First, macro fundamentals are favorable. Credit growth is expected to remain high, at 15-20 percent; interest rates stay low; public investment disbursement remains a key driver; and exports and domestic consumption are recovering strongly.

Major private corporations such as Vingroup (VIC), Hoa Phat (HPG), Masan (MSN), VietJet (VJC), Gelex (GEX), Vinhomes (VHM), Techcombank (TCB) and VPBank (VPB) are direct beneficiaries of policies supporting private enterprises and preferential credit. These have been core drivers of the VN-Index’s strong rally from April to October.

Second, the prospects of Vietnam’s stock market being officially upgraded by FTSE to emerging market status in 2026 are increasingly clear. If successful, foreign inflows could reach $2-4 billion within 6-12 months of the upgrade, according to several institutional forecasts, similar to what occurred in Kuwait (2020) and Saudi Arabia (2019). This would significantly boost liquidity and valuations.

However, in the short term, the market may still face adjustment pressure. As of last week (December 6), the VN-Index had risen for four consecutive weeks, closing at 1,741.32 points, just 3 percent below its all-time high. The VN30 group has surged the most, while midcaps and smallcaps remain 10–30 percent below their peaks. Although liquidity has improved, it remains modest at VND26 trillion to VND28 trillion/session, which is not commensurate with the index's growth momentum.

Many securities companies agree that the VN-Index is encountering a strong resistance zone at 1,760–1,770 points, with potential consolidation or volatility in December 2025 and Q1 2026. However, the medium- and long-term trend remains upward, as liquidity and interbank interest rate pressures have been addressed promptly by the SBV (raising the OMO rate to 4.5 percent and conducting USD forward sales).

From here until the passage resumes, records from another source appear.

Calculated properties

| Compound | Space group | Functional | abs. cross section per particle volume (small sphere in water, 400–700 nm) [μm²/μm³] | abs. cross section per particle volume (small sphere in water, 700–1350 nm) [μm²/μm³] |
|---|---|---|---|---|
| TiNb14Sn intermetallic | P4/mmm, no. 123 | DFT (r2SCAN) | 13 | 3.6 |
| BaMgCuSn2 | I-4m2 | DFT (r2SCAN) | 15 | 7.4 |
| manganese gallium sulfide (Mn2GaS4) | Fd-3m, no. 227 | DFT (r2SCAN) | 7.1 | 13 |
| WAl intermetallic | P4/nmm, no. 129 | DFT (r2SCAN) | 5.3 | 5.1 |
| neodymium zinc germanide (Nd2Zn3Ge6) | Cmcm, no. 63 | DFT (r2SCAN) | 9.0 | 3.5 |
| radium hafnium arsenide (RaHfAs2) | R-3m, no. 166 | r2SCAN+rVV10 | 15 | 5.1 |
| LaPd8Au4 intermetallic | I4/mmm, no. 139 | DFT (r2SCAN) | 15 | 5.3 |
| silver selenide (Ag5Se) | Cmmm, no. 65 | DFT (r2SCAN) | 21 | 7.3 |
| Pd7Cu | Fm-3m | DFT (r2SCAN) | 16 | 3.0 |
| MnRuPtZn intermetallic | F-43m, no. 216 | DFT (r2SCAN) | 12 | 4.1 |
| Hf2RhAu intermetallic | P4/mmm, no. 123 | DFT (r2SCAN) | 27 | 4.1 |
| Ca5B3N6 | Im-3m, no. 229 | DFT (r2SCAN) | 3.2 | 17 |
| Pd6BiSb2 | P-62m | DFT (r2SCAN) | 20 | 6.3 |
| Ga2Al intermetallic | P4/mmm, no. 123 | DFT (r2SCAN) | 6.9 | 1.2 |
| Ag7Au3Zn intermetallic | P3m1, no. 156 | DFT (r2SCAN) | 38 | 1.6 |
| titanium aluminum carbide (Ti3AlC) | Cmcm, no. 63 | DFT (r2SCAN) | 15 | 5.6 |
We ran r2SCAN on tetragonal LaIr₂Ge₂ (P4/nmm) and found that its G-modulus is 57.2 GPa, its E is 154 GPa, its Poisson's ratio ν is 0.34, its crystal density is 11.9 g cm⁻³, its bulk modulus under hydrostatic loading is 162 GPa and its universal anisotropy factor A_U is 0.12.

According to CSI Securities, currently, the VN-Index is approaching the resistance zone around the 1,760 mark and shows signs of increasing selling pressure in this area, unable to break through yet.

A short-term correction after four weeks of gains is possible, with the index retreating to the 1,720-point support zone before resuming its upward trend.

Pinetree Securities notes that the market has already priced in negative news and formed a medium-term bottom at 1,580 points on November 10. From here, the upward trend will continue, sooner or later.